Consider three groupoids: $G$ itself considered as a groupoid with only identity arrows; $\mathbf{E}G$ with objects $G$ and a unique arrow between any two objects (thus the arrows are $G\times G$ with projections as source and target); $\mathbf{B}G$ with one object and $G$ the automorphisms of that object.
There are functors $G \to \mathbf{E}G \to \mathbf{B}G$. The first is the identity on objects, the second sends the arrow $(g,h)$ to $gh^{-1}$. Both $G$ and $\mathbf{E}G$ are (strict) group objects in $\mathbf{Gpd}$, and there is a free action $G\times \mathbf{E}G \to \mathbf{E}G$ of $G$ on $\mathbf{E}G$ by right multiplication after inclusion. The quotient by this action is exactly $\mathbf{B}G$, by the given functor. This can be seen directly.
Further, $\mathbf{E}G$ is canonically equivalent to the trivial groupoid $\ast$, in the sense that $\mathbf{E}G \to \ast$ has a canonical section and $\mathbf{E}G \to \ast \to \mathbf{E}G$ is canonically isomorphic (by $\alpha$, say) to the identity. So you can view $\mathbf{E}G \to \mathbf{B}G$ as being a principal $G$-bundle object with contractible total space.
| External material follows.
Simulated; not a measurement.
{"subject": "Diffusion of one Sn adatom on Ag(111)", "series": ["Adatoms on Ag(111), in which the adatom changes", "Sn adatoms on metals' close-packed faces, in which the substrate's metal changes"], "substrate": "The cell has Ag₆₄ and one adatom, in 11.53 × 11.53 Å at 60°, and is 22.6 Å high. It was cut from the fcc crystal (a = 4.077 Å in r²SCAN+rVV10), with close-packed rows along x, and its lowest 32 atoms are held. The clean slab was relaxed in each semilocal method, also from one random shake, which found nothing lower by over 0.02 eV. No other reconstruction was tried, whatever the real face does.", "method": {"r²SCAN+rVV10": "Plane-wave PAW in the DFT code, with a cutoff of 450 eV (the middle of a smooth one), 3 × 3 k-points centred on Γ, Gaussian smearing of 0.15 eV extrapolated to zero, and a dipole correction. Sites and saddles were run without spin, unless a test of each found a lower magnetic state. Each site and saddle is converged to 0.03 eV/Å on DFT's own forces, and each saddle's DFT curvature along its path is negative or nearly zero, unless a doubt says otherwise. Forces had an SCF tolerance of 1e-6 eV an atom, which is looser than the default. Each energy had the default, and the program's search for lower electronic states.", "PBEsol": "Converged in the same way at its own lattice constant (-0.6%), with a cutoff of 420 eV. Its points began at r²SCAN+rVV10's, and it had no search of its own for other sites or paths.", "RPBE": "Converged in the same way at its own lattice constant (+3.3%), with a cutoff of 420 eV. Its points began at r²SCAN+rVV10's, and it had no search of its own for other sites or paths.", "search": "The learned potential PET-MAD-S v1.6.0, corrected to this case's 9 r²SCAN+rVV10 points, proposed the structures. From 6 unlike places it found 2 sites and traced 2 paths between sites, and 4 exchanges with one surface atom, of which DFT followed the lowest if it came within about 0.6 eV of the hops. Every energy here is DFT's, but which sites a saddle joins, and the stability of each point in other directions, rest on that corrected potential.", "left_out": "The energies have no zero-point or thermal part, and no spin–orbit coupling. The cell is neutral, and the surface has no defects but those named."}, "known_errors": ["Against 84 (of 87, as 1 gave no value and 2 had not ended) measured barriers on flat faces, mostly of metals, r²SCAN+rVV10's median error is 28% (0.08 eV), more often too high than too low, which misses our mark of 20%. Between cases that share an adatom or a substrate and differ by over 0.1 eV, it has the right order in 159 of 176 pairs, with a mean error of 48% of the mean difference. The measurements have errors too, and those of different laboratories sometimes differ severalfold. On the 64 that all three have, the median errors are 26% in r²SCAN+rVV10, 27% in PBEsol and 19% in RPBE.", "Against 26 measured adsorption energies of metal atoms, nearly all on metals, r²SCAN+rVV10's median error is 26% (0.53 eV; always guessing the measured median gives 15%), and it binds too strongly in 21. That misses our mark of 10%.", "A harder search from other starts, begun on another potential, was made for 23 random cases of this sort (1 slower one had not ended, and may do worse). It changed none of 30 barriers by over 0.03 eV, and 2 more had a value in only one of the searches. Rearranged structures are only met by chance, and it met one over 0.1 eV below the usual search's lowest in 1 of those cases. In one its lowest site was 1.6 eV (20%) higher.", "In 15 random cases on flat metals, two more layers with a finer k-mesh and more vacuum changed barriers by a mean of 0.01 eV (2% of their mean size) and at most 0.03 eV, and adsorption energies by a mean of 0.04 eV (1% or less of their mean size) and at most 0.14 eV. In 1 case the larger cell gave no barrier. In one more the two cells' lowest sites were unlike structures, 2.8 eV apart.", "In 11 random cases on flat metals, a wider cell changed barriers by a mean of 0.01 eV (3% of their mean size) and at most 0.07 eV, and adsorption energies by a mean of 0.04 eV (1% of their mean size) and at most 0.11 eV. In one more the two cells' lowest sites were unlike structures, 1.1 eV apart."], "meanings": "An adsorption energy is from the clean slab and the free atom, and is negative where the atom binds. A barrier for hopping is the highest saddle on the lowest route that was found from the adatom's lowest site to a copy of it, less that site's energy. A structure counts as rearranged, and not as a site, if an atom of the slab has left its place, or if the adatom lies over 2 Å below where it would touch the slab from above (by covalent radii).", "energies_eV": {"barrier for hopping, in the easiest direction": {"r²SCAN+rVV10": 0.057, "PBEsol": 0.068, "RPBE": 0.04}, "adsorption energy": {"r²SCAN+rVV10": -2.961, "PBEsol": -3.188, "RPBE": -2.245}}, "agreement_between_methods": ["The barrier for hopping spans 0.028 eV among these 3 methods, or 51% of their mean size.", "The adsorption energy spans 0.943 eV among these 3 methods, or 34% of their mean size.", "They agree on the sign of each energy that more than one of them gives."], "rates_per_second": {"about": "At 25, 100, 250 and 400 °C, for crossing one copy of that saddle from the site that its barrier counts from, by transition-state theory with no tunnelling or recrossing. Every method takes r²SCAN+rVV10's prefactors, which treat the adatom alone, on a held slab, as a quantum harmonic oscillator. The prefactors haven't been checked against measurements, and an error of 0.1 eV in a barrier changes a rate 49-fold at 25 °C and 5.6-fold at 400 °C.", "hopping, in the easiest direction": {"prefactor": "1.3e12, 1.3e12, 1.3e12, 1.3e12 (from vibrations of 1.7, 1.7 and 3.7 THz at the site, and 2.2 and 3.8 THz across the saddle)", "note": "The barrier is under 3 kT from 25 °C in r²SCAN+rVV10, PBEsol and RPBE. The motion is then no longer by separate hops, and the rate is only a scale.", "r²SCAN+rVV10": "1.4e11, 2.1e11, 3.6e11, 4.7e11", "PBEsol": "8.9e10, 1.5e11, 2.8e11, 3.9e11", "RPBE": "2.7e11, 3.6e11, 5.2e11, 6.3e11", "fastest_over_slowest": "3, 2.4, 1.9, 1.6"}}, "routes_in_r²SCAN+rVV10": {"barrier for hopping, in the easiest direction": "Routes of this height span the whole plane. On the corrected potential one of them has 2 moves, of 1.7 and 1.7 Å, and advances by (-2.9, 0.0) Å."}, "sites_and_saddles_in_r²SCAN+rVV10": {"lowest site": {"place": "an fcc hollow (above no atom of the second layer)", "nearest_neighbours_A": "3 Ag at 2.74", "height_over_the_clean_slab's_outermost_atom_A": 2.13, "most_displaced_atom_of_the_slab": "Ag, by 0.07 Å", "adatom's_Bader_charge_e": 0.33, "adatom's_Hirshfeld_moment_muB": 0.0, "change_in_the_work_function_eV": -0.04, "atoms_around_the_adatom_A": "Sn 0.00 0.00 0.00; Ag -1.50 -0.87 -2.13; Ag 0.00 1.73 -2.13; Ag 1.50 -0.87 -2.13; Ag 2.87 1.65 -2.09; Ag -2.87 1.66 -2.09; Ag 0.00 -3.31 -2.09"}, "saddle of the hop": {"energy_over_the_lowest_site_eV": 0.057, "place": "0.2 Å from a bridge", "nearest_neighbours_A": "2 Ag at 2.69, 1 Ag at 3.02", "height_over_the_clean_slab's_outermost_atom_A": 2.12, "most_displaced_atom_of_the_slab": "Ag, by 0.14 Å", "adatom's_Bader_charge_e": 0.32, "adatom's_Hirshfeld_moment_muB": 0.0, "change_in_the_work_function_eV": -0.04, "rough_curvature_along_the_path_eV_per_A2": -0.13, "adatom's_share_of_that_motion": 0.95, "atoms_around_the_adatom_A": "Sn 0.00 0.00 0.00; Ag -0.94 1.27 -2.17; Ag 0.63 -1.45 -2.17; Ag 1.96 1.13 -2.00; Ag -2.25 -1.30 -2.02; Ag 3.46 -1.35 -2.11; Ag 0.56 3.67 -2.11"}, "other site 1": {"energy_over_the_lowest_site_eV": 0.046, "place": "an hcp hollow (above an atom of the second layer)", "nearest_neighbours_A": "1 Ag at 2.74, 2 Ag at 2.75", "height_over_the_clean_slab's_outermost_atom_A": 2.14, "most_displaced_atom_of_the_slab": "Ag, by 0.06 Å", "adatom's_Bader_charge_e": 0.33, "adatom's_Hirshfeld_moment_muB": 0.0, "change_in_the_work_function_eV": -0.04, "atoms_around_the_adatom_A": "Sn 0.00 0.00 0.00; Ag -1.49 0.86 -2.14; Ag 0.01 -1.73 -2.14; Ag 1.50 0.86 -2.13; Ag -2.86 -1.66 -2.12; Ag 0.01 3.31 -2.11; Ag 2.87 -1.66 -2.11"}}, "clean_surface": {"work_function_eV": {"r²SCAN+rVV10": 4.53, "PBEsol": 4.61, "RPBE": 4.25}, "top_layer's_d_band_centre_from_the_Fermi_level_eV": {"r²SCAN+rVV10": {"Ag": -4.45}}}, "free_atom": {"moment_muB": {"r²SCAN+rVV10": 2.0, "PBEsol": 2.0, "RPBE": 2.0}, "has_fractional_occupations_in": ["PBEsol"]}, "run_times": ["r²SCAN+rVV10 relaxation of a bulk metal in the DFT code (1 atoms): 8 s on 8 vCPUs (AMD EPYC).", "r²SCAN+rVV10 relaxation of a clean slab (64 atoms): 305 s on 16 vCPUs (AMD EPYC).", "search for sites and paths on the learned potential PET-MAD-S v1.6.0 (65 atoms): 196 s on 8 vCPUs (Intel Xeon).", "r²SCAN+rVV10 single points that steer the search in the DFT code, 2 runs (65 atoms): 51 to 143 s each on 16 vCPUs (AMD EPYC).", "search for sites and paths on the learned potential PET-MAD-S v1.6.0, corrected to the DFT points so far, 2 runs (65 atoms): 338 to 368 s each on 8 vCPUs (AMD EPYC, Intel Xeon).", "r²SCAN+rVV10 points that settle a minimum, and its search for lower states, in the DFT code, 2 runs (65 atoms): 505 to 864 s each on 16 vCPUs (AMD EPYC, Intel Xeon).", "r²SCAN+rVV10 points that settle a saddle, and its search for lower states, in the DFT code (65 atoms): 491 s on 16 vCPUs (AMD EPYC).", "r²SCAN+rVV10 single point of a clean slab, with the search for lower states, in the DFT code (64 atoms): 282 s on 16 vCPUs (AMD EPYC).", "r²SCAN+rVV10 states of a free atom in the DFT code (1 atoms): 148 s on 8 vCPUs (AMD EPYC).", "r²SCAN+rVV10 single points for the adatom's vibrations in the DFT code, 2 runs (65 atoms): 193 to 329 s each on 16 vCPUs (AMD EPYC).", "PBEsol relaxation of a bulk metal in the DFT code (1 atoms): 8 s on 8 vCPUs (AMD EPYC).", "PBEsol relaxation of a clean slab, 2 runs (64 atoms): 17 to 150 s each on 16 vCPUs (AMD EPYC).", "PBEsol single point of a clean slab, with the search for lower states, in the DFT code (64 atoms): 175 s on 16 vCPUs (AMD EPYC).", "PBEsol states of a free atom in the DFT code (1 atoms): 70 s on 8 vCPUs (AMD EPYC).", "PBEsol points that settle a minimum, and its search for lower states, in the DFT code, 2 runs (65 atoms): 273 to 401 s each on 16 vCPUs (Intel Xeon).", "PBEsol points that settle a saddle, and its search for lower states, in the DFT code (65 atoms): 345 s on 16 vCPUs (AMD EPYC).", "RPBE relaxation of a bulk metal in the DFT code (1 atoms): 8 s on 8 vCPUs (AMD EPYC).", "RPBE relaxation of a clean slab, 2 runs (64 atoms): 17 to 169 s each on 16 vCPUs (AMD EPYC).", "RPBE single point of a clean slab, with the search for lower states, in the DFT code (64 atoms): 179 s on 16 vCPUs (AMD EPYC).", "RPBE states of a free atom in the DFT code (1 atoms): 39 s on 8 vCPUs (AMD EPYC).", "RPBE points that settle a minimum, and its search for lower states, in the DFT code, 2 runs (65 atoms): 287 to 297 s each on 16 vCPUs (AMD EPYC, Intel Xeon).", "RPBE points that settle a saddle, and its search for lower states, in the DFT code (65 atoms): 265 s on 16 vCPUs (AMD EPYC)."]}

Now the nerve functor preserves products, so there is a free action of the constant simplicial object on $G$ on $N\mathbf{E}G$, and moreover the quotient by this action is exactly $N\mathbf{B}G$, by the simplicial map $N\mathbf{E}G \to N\mathbf{B}G$. The natural isomorphism $\alpha$ gives a simplicial homotopy $N\alpha$, so that $\mathbf{E}G$ is a contractible simplicial object. So we have a $G$-bundle in simplicial objects with contractible total space.
Now do geometric realisation (not the thick geometric realisation), which preserves products, so that you get a free $G$-action on $EG := |N\mathbf{E}G|$ whose quotient is $BG :=|N\mathbf{B}G|$. The simplicial homotopy gives a contracting homotopy for $EG$. Local triviality of $EG \to BG$ is a bit harder, but possible. The open cover over which one trivialises has a subordinate partition of unity, by construction.
So $BG$ constructed by the geometric realisation of the nerve of $\mathbf{B}G$ is the base of a (numerable, even) principal $G$-bundle with contractible total space.